Tilbury 2 Waltham Abbey 1 (26/03/2011)
The rare prospect of going to two games in one day encouraged me to trek round to the other side of the M25 and beyond to see two games I’d usually be very unlikely to attend.
First up was Tilbury of the Rymans North. Tilbury’s Chadfield’s ground, within sight of the nearby dock cranes, and next door to a traveller’s site, isn’t going to win many “most beautiful ground” awards, even if it is bordered or two sides by open fields. It feels fashioned in blue-collar grit, where hardy dockers would eschew any sense of comfort in favour of a ground that would put hairs on your chest.

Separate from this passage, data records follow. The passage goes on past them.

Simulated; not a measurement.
{"formula": "TiCoB3", "space_group": "Cmcm", "property": "surface energy and work function", "of": {"face": "(0 1 0)", "termination": "Co, with B at 0.42 Å beneath it as cut"}, "method": {"name": "r²SCAN on a slab", "program": "dft", "known_error": "In our r²SCAN tests, work functions were 0.2 eV too low on average and up to 0.7 (37 faces of 16 crystals), and five elements' mean surface energies within 21% of measurement; compounds' are untested."}, "notes": ["The slab has no spin, so any moment that Co would take up at the face is left out.", "The surface stress is rough: in our test on one face of a metal, it went from 0.8 to 1.9 N/m with the mesh and the thickness.", "The cut breaks 42.7 Co–Co (2.68 Å) and 21.3 Co–B (2.00 Å) bonds per nm², for the two new faces together.", "The slab is bare and stoichiometric. A learned potential (PET-OMat) chose its cut and starting positions, from which r²SCAN relaxed it. A reconstruction may have been missed, and no other thickness was tried.", "The remaining notes are on the crystal's structure and ground state.", "r²SCAN puts the magnetic metals Cr, Fe and Co too low in energy beside many of their compounds, so one that has been made can seem unstable, most of all where that element is among its competing phases."], "values": {"surface_energy_J_per_m2": 2.85, "work_function_eV": 5.01, "tensile_surface_stress_averaged_over_directions_N_per_m": 3.0, "outer_atoms_move_out_from_slab_middle_A": {"Co": -0.09}}, "structure": {"cell": {"a": 3.119, "b": 17.424, "c": 3.004}, "sites": [["Ti", "4c", 0, 0.0759, 0.25], ["Co", "4c", 0, 0.7955, 0.25], ["B", "4c", 0, 0.3729, 0.25], ["B", "4c", 0, 0.4747, 0.25], ["B", "4c", 0, 0.6805, 0.25]], "relaxed_in": "r²SCAN", "starting_structure": "a calculated one from the Alexandria database", "slab": {"atoms": 20, "thickness_A": 17.4, "surface_cell": {"a": 3.0, "b": 3.12, "gamma": 90.0}}}, "ground_state": {"method": "r²SCAN", "program": "dft", "energy_above_hull_meV_per_atom": 34, "magnetic_order": "none"}, "run_times": {"this_property": ["The learned potential PET-OMat, first guess at the structure, which DFT may not use (10 atoms): 12 s on 4 vCPUs (AMD EPYC).", "The learned potential PET-OMat, screening and relaxations of candidate slabs, 3 runs (at most 112 atoms): from 55 s (1 face) to 2.9 min (14 faces) on 16 vCPUs (AMD EPYC), summing to 4.8 min.", "r²SCAN relaxation in a fixed cell (20 atoms, 144 k-points, cell with vacuum, 4 steps): 25 s on 4 vCPUs (AMD EPYC 9R45).", "r²SCAN relaxation in a fixed cell, 2 runs (40 atoms, 60 k-points, cell with vacuum): 66 s (5 steps) and 1.7 min (6 steps) on 16 vCPUs (Intel Xeon).", "r²SCAN single point, 6 runs: from 7 s (10 atoms, 2,772 k-points) to 55 s (40 atoms, 126 k-points, cell with vacuum) on 16 vCPUs, summing to 2.5 min.", "Together these used 2.8 vCPU-hours.", "These runs were for 3 cuts of its faces together."]}}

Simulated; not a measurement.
{"formula": "Sc5Zn3", "space_group": "P4/mmm", "property": "a calculation that gave no result", "of": {"calculation": "magnetocrystalline anisotropy", "settings": {"functional": "r2SCAN", "self-consistent": false}}, "method": {"name": "magnetocrystalline anisotropy, for the crystal as relaxed in r²SCAN", "program": "dft"}, "notes": ["The remaining notes are on the crystal's structure and ground state.", "r²SCAN can give a metal moments that are too large, or that the real one lacks, and can choose the wrong order."], "structure": {"cell": {"a": 3.335, "c": 14.536}, "sites": [["Sc", "1a", 0, 0, 0], ["Sc", "2g", 0, 0, 0.2301], ["Sc", "2h", 0.5, 0.5, 0.3839], ["Zn", "1b", 0, 0, 0.5], ["Zn", "2h", 0.5, 0.5, 0.1163]], "relaxed_in": "r²SCAN", "starting_structure": "a calculated one from the Alexandria database"}, "ground_state": {"method": "r²SCAN", "program": "dft", "energy_above_hull_meV_per_atom": 35, "magnetic_order": "antiferromagnetic"}, "notes_on_the_results": {"notes": ["The anisotropy is not settled, since the spins' response to spin–orbit coupling could not be solved."]}, "run_times": {"this_calculation": ["r²SCAN single point with force-theorem magnetic anisotropy, stopped by an error (16 atoms, 162 k-points, spin-polarised): 58 s on 16 vCPUs (AMD EPYC)."]}}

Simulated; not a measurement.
{"formula": "Li2CaP2O7", "space_group": "R32", "property": "orbital make-up of the electronic states", "method": {"name": "r²SCAN, with Löwdin's projections of the states", "program": "our DFT code", "known_error": "In our tests on 61 crystals, our DFT code and VASP agreed within 0.05 eV on a centre and 1 point on a share nine times in ten, but another choice of orbitals often changes a share by 10 to 60% of itself, and typically moves a centre by 0.1 eV, or by 0.3 for an early metal's d and 0.7 for a metal's p."}, "notes": ["Our DFT code projects the states on free atoms' orbitals, made orthogonal by Löwdin's method, and our own script averages over energy, so counts and shares are approximate.", "A shell's centre is the mean energy of the middle 80% of its filled states, over all its element's atoms, and its marks are the means around their 10% and 90% points. Its count includes its share of the bonds, so a formally empty shell has one too.", "What a shell has below the lowest energy that is counted, as in the 2s bands of N, O and F, is left out, so its count can be short.", "Energies are from the valence-band top, and states are counted down to −12 eV. A shell may have gaps between its marks, so its centre is a mean and needn't be a level. Weight in a distant band can pull a mark far out, and the centre too.", "The shares of the highest filled and the lowest empty state are means over any states that are degenerate with them. Those within 0.3 eV can differ, since a flatter band nearby can outweigh that state.", "The empty d shell of Ca is projected on for the shares, and not for the counts.", "The d shell of Ca is wide enough to take in part of the neighbours' states, so its weight in the filled states can be too high.", "The remaining notes are on the crystal's structure and ground state.", "The gap in r²SCAN is typically 20 to 30% too narrow, by our tests."], "caution": "Some of these results are doubtful; see the notes after them.", "values": {"filled_shells": {"P 3p": {"electrons_per_atom": 1.1, "centre_eV": -4.85, "lower_mark_eV": -9.1, "upper_mark_eV": -2.3}, "O 2p": {"electrons_per_atom": 5.1, "centre_eV": -2.42, "lower_mark_eV": -5.8, "upper_mark_eV": -0.3}}, "shares_within_0.3_eV_of_the_valence_band_top_percent": {"O 2p": 98, "the rest": 1}, "shares_within_0.3_eV_of_the_conduction_band_bottom_percent": {"O 2p": 2, "the rest": 98}, "shares_of_the_highest_filled_state_percent": {"O 2p": 99, "the rest": 1}, "shares_of_the_lowest_empty_state_percent": {"the rest": 100}}, "structure": {"cell": {"a": 5.127, "c": 21.018}, "sites": [["Li", "6c", 0, 0, 0.2468], ["Ca", "3a", 0, 0, 0], ["P", "6c", 0, 0, 0.4244], ["O", "3b", 0, 0, 0.5], ["O", "18f", 0.0034, 0.2864, 0.4042]], "relaxed_in": "r²SCAN", "starting_structure": "a calculated one from the Alexandria database"}, "ground_state": {"method": "r²SCAN", "program": "our DFT code", "energy_above_hull_meV_per_atom": 58, "magnetic_order": "none"}, "notes_on_the_results": {"notes": ["The rest of the states lies in shells that aren't named, such as most elements' outer s, or in no orbital, as between the atoms. At the conduction-band bottom it is so large that the named shells are a poor description. Most metals' empty p shells aren't projected on, so their neighbours' counts and shares take in part of that weight."]}, "run_times": {"this_property": ["Our DFT code, r²SCAN single point with density of states, 2 runs (12 atoms, 6×6×6 k-mesh, 13×13×13 k-mesh for the density of states): 22 to 36 s each on 16 vCPUs (Intel Xeon).", "Of these, the runs added for the analysis of the shells (methods run: r²SCAN) used 5.9 vCPU-minutes.", "Of these, the runs added for the analysis of the band edges (methods run: r²SCAN) used 9.6 vCPU-minutes.", "A calculation may also rest on runs that weren't added for it."]}}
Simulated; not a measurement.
{"formula": "CrPd4Au2", "space_group": "P1", "property": "altermagnetism and spin splitting", "method": {"name": "r²SCAN", "program": "dft", "known_error": "Its classing of a given order agreed with a second analysis for all 137 antiferromagnets in our tests, so it is as sure as the calculated order and structure."}, "notes": ["In the calculated order, spins are opposed in all of the Cr1–Cr2 pairs at 2.90 Å. An element's sites are numbered as they come in the structure. The real crystal's pattern can be another.", "The values leave out spin–orbit coupling.", "The remaining notes are on the crystal's structure and ground state.", "r²SCAN puts the magnetic metals Cr, Fe and Co too low in energy beside many of their compounds, so one that has been made can seem unstable, most of all where that element is among its competing phases.", "r²SCAN can give a metal moments that are too large, or that the real one lacks, and can choose the wrong order."], "structure": {"cell": {"a": 5.594, "b": 6.324, "c": 6.879, "alpha": 111.88, "beta": 91.1, "gamma": 103.12}, "sites": [["Cr", "1a", 0, 0, 0], ["Cr", "1a", 0.2911, 0.138, 0.702], ["Pd", "1a", 0.0756, 0.2769, 0.422], ["Pd", "1a", 0.2172, 0.8543, 0.2863], ["Pd", "1a", 0.3518, 0.4107, 0.1294], ["Pd", "1a", 0.577, 0.2802, 0.4262], ["Pd", "1a", 0.6459, 0.5633, 0.8539], ["Pd", "1a", 0.7933, 0.1352, 0.7135], ["Pd", "1a", 0.8603, 0.4196, 0.1401], ["Pd", "1a", 0.9401, 0.715, 0.5758], ["Au", "1a", 0.1401, 0.5613, 0.8556], ["Au", "1a", 0.4335, 0.7031, 0.565], ["Au", "1a", 0.4986, 0.9978, 0.9959], ["Au", "1a", 0.7211, 0.85, 0.2832]], "relaxed_in": "r²SCAN", "starting_structure": "a calculated one from the Alexandria database"}, "values": {"is_altermagnet": false, "largest_spin_moment_within_a_sphere_μB": 3.48}, "ground_state": {"method": "r²SCAN", "program": "dft", "energy_above_hull_meV_per_atom": 29, "magnetic_order": "antiferromagnetic"}, "notes_on_the_results": {"notes": ["It isn't an altermagnet, since a translation takes one spin's atoms to the other's, which makes the two spins' bands the same at every k-point. None of the orders that were searched is one."]}}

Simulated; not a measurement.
{"formula": "La5Co2Sn", "space_group": "I4/mcm", "property": "Mössbauer parameters", "of": {"nucleus": "119Sn"}, "method": {"name": "r²SCAN", "program": "dft", "known_error": "In our tests its isomer shifts missed 27 measured ones by 0.12 mm/s on average, and its splittings were typically a quarter off, and too large for tin(II)."}, "notes": ["The parameters are for atoms at rest. Velocities are for the γ ray of 23.87 keV. The splitting has the sign of eQVzz, for the excited level's tabulated quadrupole moment Q of −132 mb (Stone, IAEA, INDC(NDS)-0833, 2021).", "The hyperfine field rests on the calculated magnetic order, leaves out its orbital and dipolar parts, and isn't given as a value. At Sb in Pd₂MnSb it was 15% too large (Phys. Rev. C 13, OSTI 7362589).", "The isomer shift is against CaSnO₃ or SnO₂, from the density at the nucleus by a straight line that is fitted to the measured shifts of 27 sites. How well it ranks similar crystals hasn't been tested.", "Spin–orbit coupling is left out, which can move the gradients at and beside Sn. In our tests it moved some heavy elements' by next to nothing, and Bi's in Bi₂Se₃ by over half.", "The gradients are those of the magnetic state, whose order, uneven filling of the orbitals or slight distortion can give a site a gradient or an asymmetry that the structure's symmetry forbids.", "The remaining notes are on the crystal's structure and ground state.", "r²SCAN puts the magnetic metals Cr, Fe and Co too low in energy beside many of their compounds, so one that has been made can seem unstable, most of all where that element is among its competing phases.", "r²SCAN can give a metal moments that are too large, or that the real one lacks, and can choose the wrong order."], "values": {"sites": {"Sn": {"isomer_shift_mm_per_s": 1.84, "quadrupole_splitting_mm_per_s": 0.35, "Vzz_1e21_V_per_m2": -4.25, "asymmetry": 0, "Vzz_axis": "along c (towards a neighbouring La)", "contact_hyperfine_field_T": null}}}, "structure": {"cell": {"a": 8.064, "c": 13.96}, "sites": [["La", "4c", 0, 0, 0], ["La", "16l", 0.1584, 0.6584, 0.1332], ["Co", "8h", 0.3584, 0.8584, 0], ["Sn", "4a", 0, 0, 0.25]], "relaxed_in": "r²SCAN", "starting_structure": "a calculated one from the Alexandria database"}, "ground_state": {"method": "r²SCAN", "program": "dft", "energy_above_hull_meV_per_atom": 73, "magnetic_order": "antiferromagnetic"}, "notes_on_the_results": {"notes": ["At Sn the calculation gives a contact hyperfine field of zero.", "By Löwdin's projections, Sn's valence shell holds 1.38 s and 3.17 p electrons, of which the p orbital along the axis of Vzz holds 1.07 electrons, and the two across it 1.05 each on average. These counts move charge from anions to cations, so they compare only between sites with like neighbours, and to about 0.03 electron. In our tests an imbalance of under 0.2 electron followed the gradient poorly. In a few test crystals an s electron was worth about +3.6 mm/s of shift, and a p electron −0.4."]}, "run_times": {"this_property": ["r²SCAN single point with electric field gradients, 2 runs (32 atoms, spin-polarised): 65 s (75 k-points) and 90 s (128 k-points) on 16 vCPUs (AMD EPYC).", "r²SCAN single point (32 atoms, 128 k-points, spin-polarised): 2.4 min on 16 vCPUs (AMD EPYC).", "Together these used 80 vCPU-minutes."]}}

It did have the look of a ground that had seen decent crowds some time in the past, but it was clearly a distant past, and the place now was clearly used to decades of patching up and making do. The main stand, looking like a set of poor man’s executive boxes above a floor of dressing rooms, had been declared unfit for use. It only looked to have held a couple of rows of seats anyway. Opposite was another seated stand. This also had two rows of seats, and some gaps where seats should have been, raised behind a small paddock of terracing. The smart brickwork was in contrast to the brutal breeze-block back wall. The roof, judging by its condition and blackening fading lettering, looked like it had been built in the 1940s and not maintained since.
To the side of this stand was covered terrace of the same depth, offering the best view of the ground. Unsurprisingly, this was the home of The Dockers’ most vocal fans, who gave their club a backing far better than expected for crowds of this size. The far corner’s back wall was painted white, with “Danger Spikes” daubed in black paint on the top brick, lest anyone should think of escaping a dreary 0-0 and bounding off into the fields instead.
Both goals only had a few steps of terracing behind them, uncovered. Both ends also had a large net right at the front of the terracing, obscuring the view for the maximum number of people. As well as stopping wayward shots bouncing off into the fields, at one end it also protected the clubhouse, whose dark wooden exterior looked more vulnerable to shots than it probably was. Inside was a spacious but welcoming place, which felt as if it was just as much “home” as the ground itself.
On the pitch, Tilbury got the three points they just about deserved. A penalty for each side looked to be making the game head towards a stalemate, but just moments after I’d said I hoped Tilbury would nick a winner, they did. In stoppage time the ball was prodded home to give Tilbury the points, and put a fine end to today’s “first half”.